Monday March 15, 2010 Mashriq Group of Newspapers         Editor-in-Chief Syed Ayaz Badshah
 

Hurriyat welcomes Saudi mediation offer

JEDDAH: Chairman Huriyat Conference (HC) Mirwaiz Umar Farooq said that Huriyat Conference would welcome the mediation of Saudi Arabia in negotiations between Pakistan and India.

In an interview with a private TV channel in Jeddah here on Sunday, Mirwaiz said that Saudi Arabia has had played a vital role in issues of Iraq, Afghanistan and Palestine adding Saudi Arabia can also play a critical role as a mediator in Kashmir issue.

He said that peace in South Asia is linked with resolution of Kashmir dispute. Negotiations without participation of Kashmiris would be meaningless in this regard, he said.

Mirwaiz said that nine thousand Kashmiris have been missing for the last twenty years.

He appealed the human rights organisations, Asian Watch and other international organisations to pay heed towards issue of Kashmir.

He also urged international community to stop India from torturing innocent people in the occupied Kashmir.

He called upon India to give Kashmiris their right of self-determination according to UN resolutions under the UN auspices.

Farooq arrived in the Kingdom on Thursday to perform Umrah and his visit, two weeks after the visit of Indian Prime Minister Manmohan Singh, is significant.

“Currently a rethink is going on in India.

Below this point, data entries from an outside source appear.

Relaxed structures from a DFT study of CHCHCHCCH adsorbed on Al-terminated RuAl(100)

They can include metastable forms and reference structures, such as a clean host or a free molecule. Learned potentials proposed many of the starting structures, and made any amorphous part.

A slab (Al48C5H4Ru36), relaxed in rev-vdW-DF2 with the first 48 atoms held:
93
Lattice="10.7907 0 0 -4.1503 9.9606 0 0 0 25" pbc="T T F"
Al 0 0 6
Al 4.15 0.83 6
Al 8.3 1.66 6
Al 1.66 2.49 6
Al 5.81 3.32 6
Al -0.83 4.15 6
Al 3.32 4.98 6
Al 7.471 5.81 6
Al 0.83 6.64 6
Al 4.98 7.471 6
Al -1.66 8.3 6
Al 2.49 9.131 6
Ru 2.075 0.415 7.496
Ru 6.225 1.245 7.496
Ru -0.415 2.075 7.496
Ru 3.735 2.905 7.496
Ru 7.886 3.735 7.496
Ru 1.245 4.565 7.496
Ru 5.395 5.395 7.496
Ru -1.245 6.225 7.496
Ru 2.905 7.056 7.496
Ru 7.055 7.886 7.496
Ru 0.415 8.716 7.496
Ru 4.565 9.546 7.496
Al 0 0 8.993
Al 4.15 0.83 8.993
Al 8.3 1.66 8.993
Al 1.66 2.49 8.993
Al 5.81 3.32 8.993
Al -0.83 4.15 8.993
Al 3.32 4.98 8.993
Al 7.471 5.81 8.993
Al 0.83 6.64 8.993
Al 4.98 7.471 8.993
Al -1.66 8.3 8.993
Al 2.49 9.131 8.993
Ru 2.075 0.415 10.489
Ru 6.225 1.245 10.489
Ru -0.415 2.075 10.489
Ru 3.735 2.905 10.489
Ru 7.886 3.735 10.489
Ru 1.245 4.565 10.489
Ru 5.395 5.395 10.489
Ru -1.245 6.225 10.489
Ru 2.905 7.056 10.489
Ru 7.055 7.886 10.489
Ru 0.415 8.716 10.489
Ru 4.565 9.546 10.489
Al 10.764 0.055 11.976
Al 4.144 0.819 11.972
Al 8.307 1.665 11.998
Al 1.657 2.478 11.972
Al 5.822 3.324 11.973
Al -0.832 4.127 11.97
Al 3.331 4.984 11.968
Al 7.472 5.777 11.968
Al 0.837 6.649 11.966
Al 4.929 7.468 11.977
Al -1.616 8.312 11.968
Al 2.492 9.132 12.006
Ru 7.039 7.906 13.336
Ru 2.076 0.377 13.542
Ru 6.222 1.246 13.494
Ru 3.737 2.905 13.516
Ru 1.251 4.558 13.507
Ru 5.437 5.399 13.542
Ru -1.252 6.219 13.464
Ru 2.901 7.064 13.514
Ru -0.417 2.067 13.568
Ru 7.886 3.798 13.584
Ru 0.403 8.708 13.579
Ru 4.566 9.544 13.632
Al 4.157 0.832 14.795
Al 8.282 1.724 14.804
Al 1.668 2.474 14.785
Al 5.812 3.305 14.796
Al -0.817 4.174 14.796
Al 3.331 4.999 14.771
Al 0.822 6.623 14.779
Al 0.082 -0.001 14.882
Al 4.979 7.345 14.875
Al -1.734 8.224 14.863
Al 2.425 9.1 14.935
Al 7.474 5.978 14.985
C 4.003 9.616 16.031
C 5.143 8.778 16.216
H 8.154 0.613 16.643
C -2.822 7.184 16.584
C 6.345 9.192 16.908
H -1.958 6.784 17.147
C -3.311 8.352 17.196
H 10.41 0.121 17.552
H -2.69 8.765 18.005

A slab (Al48C5H4Ru36), relaxed in rev-vdW-DF2 with the first 48 atoms held:
93
Lattice="10.7907 0 0 -4.1503 9.9606 0 0 0 25" pbc="T T F"
Al 0 0 6
Al 4.15 0.83 6
Al 8.3 1.66 6
Al 1.66 2.49 6
Al 5.81 3.32 6
Al -0.83 4.15 6
Al 3.32 4.98 6
Al 7.471 5.81 6
Al 0.83 6.64 6
Al 4.98 7.471 6
Al -1.66 8.3 6
Al 2.49 9.131 6
Ru 2.075 0.415 7.496
Ru 6.225 1.245 7.496
Ru -0.415 2.075 7.496
Ru 3.735 2.905 7.496
Ru 7.886 3.735 7.496
Ru 1.245 4.565 7.496
Ru 5.395 5.395 7.496
Ru -1.245 6.225 7.496
Ru 2.905 7.056 7.496
Ru 7.055 7.886 7.496
Ru 0.415 8.716 7.496
Ru 4.565 9.546 7.496
Al 0 0 8.993
Al 4.15 0.83 8.993
Al 8.3 1.66 8.993
Al 1.66 2.49 8.993
Al 5.81 3.32 8.993
Al -0.83 4.15 8.993
Al 3.32 4.98 8.993
Al 7.471 5.81 8.993
Al 0.83 6.64 8.993
Al 4.98 7.471 8.993
Al -1.66 8.3 8.993
Al 2.49 9.131 8.993
Ru 2.075 0.415 10.489
Ru 6.225 1.245 10.489
Ru -0.415 2.075 10.489
Ru 3.735 2.905 10.489
Ru 7.886 3.735 10.489
Ru 1.245 4.565 10.489
Ru 5.395 5.395 10.489
Ru -1.245 6.225 10.489
Ru 2.905 7.056 10.489
Ru 7.055 7.886 10.489
Ru 0.415 8.716 10.489
Ru 4.565 9.546 10.489
Al 4.151 0.83 11.975
Al 8.282 1.64 11.989
Al 1.684 2.489 11.959
Al 5.82 3.326 11.976
Al -0.836 4.176 11.974
Al 3.321 4.968 11.964
Al 7.471 5.816 11.982
Al 0.815 6.638 11.966
Al 4.989 7.478 11.991
Al -1.662 8.291 11.979
Al 2.495 9.14 11.974
Al 6.633 9.945 11.993
Ru -0.419 2.094 13.419
Ru 2.07 0.416 13.543
Ru 3.745 2.909 13.524
Ru 7.918 3.74 13.52
Ru 1.221 4.554 13.51
Ru 5.388 5.404 13.544
Ru 2.902 7.045 13.468
Ru 7.043 7.906 13.535
Ru 0.406 8.712 13.518
Ru 6.241 1.244 13.553
Ru -1.234 6.194 13.564
Ru 4.551 9.53 13.569
Al 4.155 0.835 14.79
Al 1.633 2.501 14.769
Al 5.839 3.327 14.783
Al 3.287 4.989 14.779
Al 7.475 5.815 14.792
Al 0.854 6.634 14.786
Al -1.676 8.28 14.793
Al 2.456 9.11 14.798
Al 0.043 0.071 14.927
Al 8.316 1.729 14.905
Al 4.997 7.424 14.919
Al -0.818 4.091 15.047
C 4.432 8.988 16.002
C 9.377 0.179 16.319
H 3.468 8.91 16.608
C 8.826 1.343 16.941
C -0.678 3.569 16.972
H 7.877 1.156 17.482
C 9.634 2.444 17.557
H -0.118 4.226 17.661
H 9.798 2.298 18.639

Given the strengthening of ties between India and the Kingdom, New Delhi would be more comfortable with Saudi mediation than any other country,” said the Hurriyat leader.

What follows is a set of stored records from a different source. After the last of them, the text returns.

Ti 5.78 1.454 11.128
Ti 8.653 2.178 11.094
Ti 0.792 2.865 11.092
Ti 3.717 3.58 11.094
Ti 6.616 4.354 11.065
Ti -1.253 5.068 11.092
Ti 1.679 5.737 11.092
Ti -0.403 7.913 11.095
Ti 2.5 8.589 11.066
Rh 8.499 1.429 17.715
Rh 0.43 1.467 17.683
Rh 3.104 1.491 17.711
Rh 5.782 1.454 17.749
Rh -0.917 3.767 17.689
Rh 1.753 3.805 17.689
Rh 4.444 3.82 17.715
Rh 7.153 3.754 17.712
Rh -2.28 6.082 17.683
Rh 0.385 6.098 17.689
Rh 3.072 6.122 17.683
Rh 5.794 6.108 17.684
Rh -3.629 8.447 17.683
Rh -0.973 8.421 17.715
Rh 1.714 8.425 17.711
Rh 4.431 8.426 17.683
Rh 1.757 0.681 19.882
Rh 4.431 0.68 19.898
Rh 7.127 0.671 19.898
Rh 9.826 0.669 19.881
Rh 0.417 3.004 19.879
Rh 3.101 3.022 19.887
Rh 5.787 3.009 19.898
Rh 8.481 2.991 19.888
Rh -0.942 5.325 19.879
Rh 1.747 5.341 19.879
Rh 4.439 5.349 19.88
Rh 7.125 5.326 19.882
Rh -2.295 7.653 19.881
Rh 0.39 7.657 19.888
Rh 3.089 7.663 19.881
Rh 5.782 7.66 19.878
Rh -0.931 2.23 22.082
Rh 1.752 2.23 22.083
Rh 4.438 2.232 22.088
Rh 7.129 2.229 22.088
Rh -2.279 4.556 22.083
Rh 0.408 4.557 22.078
Rh 3.093 4.56 22.083
Rh 5.782 4.562 22.086
Rh -3.624 6.884 22.085
Rh -0.937 6.88 22.082
Rh 1.751 6.884 22.083
Rh 4.44 6.885 22.085
Rh -4.966 9.21 22.085
Rh -2.283 9.208 22.087
Rh 0.406 9.209 22.088
Rh 3.1 9.209 22.086
Rh 0.408 1.453 24.266
Rh 3.093 1.454 24.265
Rh 5.781 1.454 24.264
Rh 8.47 1.453 24.264
Rh -0.937 3.78 24.264
Rh 1.75 3.782 24.264
Rh 4.437 3.783 24.264
Rh 7.124 3.782 24.265
Rh -2.283 6.108 24.266
Rh 0.405 6.109 24.264
Rh 3.094 6.11 24.266
Rh 5.78 6.11 24.269
Rh -3.625 8.435 24.269
Rh -0.939 8.435 24.265
Rh 1.751 8.435 24.265
Rh 4.438 8.435 24.269
Rh 1.756 0.677 26.422
Rh 4.442 0.677 26.419
Rh 7.129 0.679 26.419
Rh 9.817 0.68 26.421
Rh 0.412 3.006 26.419
Rh 3.098 3.006 26.419
Rh 5.784 3.005 26.419
Rh 8.472 3.005 26.419
Rh -0.933 5.331 26.418
Rh 1.753 5.333 26.419
Rh 4.439 5.333 26.421
Rh 7.127 5.331 26.422
Rh -2.276 7.657 26.421
Rh 0.41 7.659 26.419
Rh 3.097 7.662 26.422
Rh 5.785 7.66 26.423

Farooq said the appointment by US President Barack Obama of Farah Pandit, a Kashmiri Muslim woman, as special representative for Muslim communities, was an indication of the US administration’s approach to the Kashmir problem. He said some “back channel” dialogue was going on but refused to divulge details.

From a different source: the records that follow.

Relaxed structures from a DFT study of a vacancy of Si next to interstitial F in SiC (P63mc); 4H polytype, on the hexagonal site of Si

They can include metastable forms, forms that only their symmetry keeps from distorting, and reference structures, such as a clean host or a free molecule. Many lattices were held, and may come from another functional. Learned potentials proposed many of the starting structures, and made any amorphous part.

A supercell with the defect (80 C, 1 F and 79 Si atoms, net moment 3 μB), relaxed in HSE06:
160
Lattice="-6.1558 10.6622 0 7.6948 -2.6655 -10.0772 -12.3116 -5.3311 0" pbc="T T T"
Si -1.542 -2.667 -10.076
Si -4.618 2.66 -10.074
C -4.619 -2.832 -8.253
C -6.396 0.144 -8.285
C -2.835 0.149 -8.283
C -6.16 -5.359 -8.194
C -3.076 -5.351 -8.196
C -7.691 -2.668 -8.187
C -1.542 -2.666 -8.184
C 1.54 -2.666 -8.187
C 4.614 -2.674 -8.189
C -9.262 -0.003 -8.19
C 0.031 0.001 -8.188
C 3.089 -0.001 -8.189
C -10.773 2.661 -8.189
C -7.706 2.681 -8.19
C -4.617 2.671 -8.183
C -1.523 2.69 -8.186
C 1.541 2.666 -8.189
C -6.157 5.333 -8.187
C -3.081 5.331 -8.187
C -0.005 5.337 -8.189
F -4.625 -1.474 -7.776
Si -4.616 -6.232 -7.559
Si -6.189 -3.605 -7.554
Si -3.048 -3.598 -7.554
Si 0.001 -3.554 -7.557
Si -7.722 -0.893 -7.553
Si -1.512 -0.89 -7.552
Si 1.553 -0.889 -7.559
Si 4.614 -0.904 -7.56
Si -9.236 1.774 -7.561
Si 0.003 1.778 -7.559
Si 3.077 1.775 -7.56
Si -7.696 4.441 -7.559
Si -4.619 4.447 -7.556
Si 1.525 4.442 -7.56
Si -1.537 4.454 -7.558
Si -3.081 7.104 -7.559
Si -0.001 7.107 -7.56
Si -6.16 1.804 -7.549
Si -3.072 1.808 -7.55
C -7.694 -6.223 -5.665
C -9.233 -3.554 -5.666
C -6.158 -3.558 -5.665
C -3.08 -3.554 -5.666
C -10.777 -0.89 -5.663
C -7.701 -0.89 -5.662
C -1.535 -0.889 -5.662
C 1.542 -0.89 -5.664
C -12.313 1.776 -5.664
C -9.235 1.776 -5.664
C -6.158 1.783 -5.66
C -3.078 1.784 -5.66
C 0 1.777 -5.663
C -10.773 4.441 -5.664
C -7.698 4.444 -5.663
C -4.62 4.443 -5.661
C -1.541 4.445 -5.662
C -6.159 7.108 -5.663
C -3.08 7.107 -5.663
C -4.618 -0.882 -5.371
Si -6.156 -5.336 -5.039
Si -7.695 -2.665 -5.039
Si -4.618 -2.685 -5.017
Si -1.54 -2.663 -5.039
Si -9.238 0.001 -5.04
Si -6.179 0.015 -5.025
Si -3.056 0.015 -5.026
Si 0.005 0.001 -5.041
Si 3.08 0.001 -5.044
Si -10.773 2.664 -5.042
Si -7.697 2.668 -5.041
Si -4.617 2.667 -5.036
Si -1.537 2.668 -5.042
Si 1.541 2.665 -5.044
Si -9.235 5.331 -5.04
Si -6.157 5.332 -5.039
Si -3.079 5.332 -5.04
Si -0.001 5.332 -5.041
Si -4.618 7.996 -5.043
Si -1.54 7.995 -5.042
C -9.231 -5.33 -3.157
C -10.769 -2.669 -3.156
C -12.312 -0.003 -3.15
C 0.003 -0.001 -3.151
C -13.852 2.663 -3.153
C -10.771 2.665 -3.152
C -7.693 2.664 -3.153
C -1.539 2.662 -3.153
C -9.234 5.332 -3.153
C -7.697 7.996 -3.151
C -4.621 7.993 -3.156
C -7.694 -2.668 -3.149
C -4.618 -2.684 -3.124
C -9.236 -0.001 -3.149
C -6.17 0.006 -3.127
C -3.065 0.005 -3.128
C -4.616 2.664 -3.147
C -12.312 5.327 -3.149
C -6.156 5.33 -3.15
C -3.079 5.329 -3.15
Si -10.769 -4.446 -2.524
Si -7.693 -4.445 -2.52
Si -12.309 -1.787 -2.534
Si -9.232 -1.778 -2.521
Si -6.156 -1.778 -2.514
Si -3.078 -1.779 -2.516
Si -13.852 0.887 -2.525
Si -10.772 0.888 -2.524
Si -7.702 0.893 -2.509
Si -4.616 0.887 -2.516
Si -1.531 0.888 -2.512
Si -15.396 3.556 -2.534
Si -12.312 3.552 -2.523
Si -9.226 3.558 -2.531
Si -6.154 3.553 -2.52
Si -3.076 3.552 -2.521
Si -10.772 6.208 -2.507
Si -7.694 6.219 -2.52
Si -4.617 6.218 -2.521
Si -6.156 8.884 -2.523
C -10.771 -4.448 -0.629
C -12.31 -1.803 -0.644
C -9.233 -1.779 -0.624
C -6.156 -1.779 -0.619
C -13.848 0.885 -0.626
C -10.775 0.886 -0.625
C -7.699 0.89 -0.615
C -4.616 0.887 -0.62
C -1.536 0.882 -0.62
C -15.403 3.558 -0.649
C -12.311 3.552 -0.627
C -9.217 3.561 -0.646
C -6.15 3.553 -0.624
C -3.073 3.551 -0.624
C -13.849 6.217 -0.623
C -10.772 6.212 -0.614
C -7.692 6.22 -0.625
C -4.613 6.218 -0.624
C -9.235 8.881 -0.621
C -6.158 8.883 -0.627
Si -12.312 -0.032 -0.059
Si -10.769 -2.677 -0.01
Si -7.695 -2.669 0
Si -6.158 -0.001 0
Si -3.079 -0.006 -0.002
Si -13.859 2.669 -0.028
Si -10.764 2.672 -0.026
Si -7.691 2.667 0
Si -4.614 2.663 -0.002
Si -1.54 2.654 -0.006
Si -15.39 5.327 -0.004
Si -9.229 5.33 0.001
Si -6.154 5.33 -0.003
Si -3.076 5.328 -0.002
Si -10.775 7.992 0
Si -7.696 7.995 -0.002
Si -4.62 7.995 -0.005
Si -6.154 10.657 -0.003

A supercell with the defect (80 C, 1 F and 79 Si atoms, net moment 1 μB), relaxed in HSE06:
160
Lattice="-6.1558 10.6622 0 7.6948 -2.6655 -10.0772 -12.3116 -5.3311 0" pbc="T T T"
Si -0.002 -5.334 -10.075
Si -1.543 -2.665 -10.075
Si 1.537 -2.665 -10.072
Si 4.617 -2.667 -10.073
Si 3.081 0.001 -10.075
Si -4.618 2.659 -10.075
Si -1.534 2.664 -10.076
Si -3.079 5.327 -10.072
Si 0.001 5.331 -10.076
C -4.618 -2.918 -8.296
C -6.385 0.126 -8.297
C -2.842 0.131 -8.296
C -6.166 -5.348 -8.187
C -3.071 -5.343 -8.19
C -7.696 -2.666 -8.187
C -1.536 -2.666 -8.183
C 1.541 -2.665 -8.184
C 4.613 -2.672 -8.185
C -9.261 0 -8.19
C 0.029 0.002 -8.187
C 3.086 0 -8.187
C -10.774 2.667 -8.188
C -7.704 2.679 -8.19
C -4.616 2.665 -8.183
C -1.524 2.687 -8.186
C 1.54 2.667 -8.189
C -6.155 5.331 -8.185
C -3.081 5.33 -8.184
C -0.005 5.337 -8.187
Si -4.617 -6.22 -7.561
Si -6.172 -3.568 -7.556
Si -3.066 -3.561 -7.555
Si 0.001 -3.555 -7.557
Si -7.72 -0.894 -7.559
Si -1.513 -0.892 -7.556
Si 1.552 -0.888 -7.558
Si 4.614 -0.898 -7.559
Si -9.237 1.776 -7.562
Si -6.159 1.791 -7.555
Si -3.07 1.796 -7.556
Si 0.004 1.778 -7.56
Si 3.078 1.777 -7.56
Si -7.695 4.443 -7.558
Si -4.619 4.442 -7.556
Si 1.526 4.443 -7.56
Si -1.537 4.452 -7.558
Si -3.08 7.104 -7.557
Si 0 7.11 -7.56
F -4.615 -0.897 -6.918
C -7.696 -6.221 -5.663
C -9.232 -3.553 -5.665
C -6.156 -3.553 -5.66
C -3.081 -3.551 -5.661
C -10.776 -0.889 -5.664
C -7.695 -0.888 -5.661
C -1.539 -0.888 -5.66
C 1.541 -0.889 -5.662
C -12.313 1.777 -5.665
C -9.235 1.777 -5.665
C -6.156 1.774 -5.661
C -3.079 1.775 -5.661
C 0 1.777 -5.663
C -10.773 4.443 -5.665
C -7.696 4.443 -5.662
C -4.62 4.44 -5.661
C -1.541 4.444 -5.663
C -6.159 7.108 -5.662
C -3.081 7.106 -5.663
C -4.617 -0.888 -5.477
Si -6.156 -5.334 -5.042
Si -7.695 -2.664 -5.036
Si -4.617 -2.708 -4.989
Si -1.54 -2.664 -5.037
Si -9.238 0.002 -5.043
Si -6.193 0.021 -4.992
Si -3.041 0.021 -4.991
Si 0.005 0.002 -5.04
Si 3.08 0.003 -5.043
Si -10.773 2.667 -5.044
Si -7.696 2.667 -5.042
Si -4.617 2.665 -5.036
Si -1.537 2.668 -5.043
Si 1.541 2.666 -5.043
Si -9.234 5.331 -5.042
Si -6.156 5.331 -5.038
Si -3.08 5.331 -5.041
Si -0.001 5.332 -5.043
Si -4.619 7.996 -5.042
Si -1.54 7.996 -5.043
C -9.233 -5.328 -3.156
C -10.769 -2.667 -3.156
C -12.312 -0.002 -3.156
C -9.233 -0.001 -3.152
C -13.853 2.665 -3.156
C -10.771 2.666 -3.156
C -7.691 2.663 -3.154
C -1.541 2.663 -3.155
C -12.311 5.331 -3.151
C -9.234 5.335 -3.154
C -3.08 5.329 -3.153
C -4.621 7.995 -3.156
C -7.694 -2.666 -3.146
C -4.618 -2.675 -3.116
C -6.163 0.003 -3.118
C -3.071 0.003 -3.118
C 0.001 0.001 -3.149
C -4.616 2.664 -3.147
C -6.156 5.33 -3.149
C -7.696 7.997 -3.147
Si -10.77 -4.442 -2.522
Si -7.694 -4.444 -2.519
Si -12.31 -1.783 -2.534
Si -9.234 -1.777 -2.519
Si -6.16 -1.78 -2.503
Si -3.074 -1.78 -2.504
Si -13.852 0.888 -2.53
Si -10.772 0.888 -2.529
Si -7.702 0.894 -2.505
Si -4.616 0.893 -2.504
Si -1.53 0.892 -2.506
Si -15.396 3.557 -2.534
Si -12.312 3.553 -2.528
Si -9.226 3.558 -2.532
Si -6.154 3.555 -2.519
Si -3.075 3.554 -2.519
Si -10.772 6.208 -2.505
Si -7.693 6.22 -2.519
Si -4.616 6.22 -2.521
Si -6.155 8.886 -2.52
C -15.403 3.561 -0.65
C -10.771 -4.442 -0.627
C -12.31 -1.791 -0.649
C -9.232 -1.776 -0.622
C -6.156 -1.778 -0.613
C -13.851 0.888 -0.638
C -10.77 0.888 -0.636
C -7.697 0.891 -0.614
C -4.616 0.889 -0.614
C -1.536 0.888 -0.616
C -12.311 3.553 -0.634
C -9.217 3.563 -0.648
C -6.15 3.554 -0.624
C -3.074 3.554 -0.623
C -13.848 6.218 -0.622
C -10.772 6.214 -0.613
C -7.692 6.222 -0.624
C -4.614 6.22 -0.625
C -9.234 8.883 -0.614
C -6.158 8.887 -0.625
Si -12.309 -5.331 0
Si -13.848 -2.666 0
Si -10.774 -2.667 -0.005
Si -15.387 0.001 -0.003
Si -12.313 -0.003 -0.039
Si -13.857 2.665 -0.037
Si -10.766 2.667 -0.036
Si -7.691 2.669 0.001
Si -15.392 5.329 -0.005
Si -6.154 5.331 -0.002
Si -4.619 7.998 -0.004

He referred to Richard Holbrooke, the US envoy to South Asia, and said although his main job was to deal with the Afghan problem, Kashmir was part of his brief, which was another indication of the Obama administration’s responsive approach.

Insisting on a “political solution” to the Kashmir issue, Farooq said in the given situation, the “Musharraf formula” was workable. He was referring to former President Pervez Musharraf who suggested that India and Pakistan should consider the option of identifying some “regions” of Kashmir on both sides of the Line of Control, demilitarise them and grant them the status of independence or joint control or under a UN mandate.

The idea floated in the past of declaring the Line of Control as an international border was “not at all workable,” he said.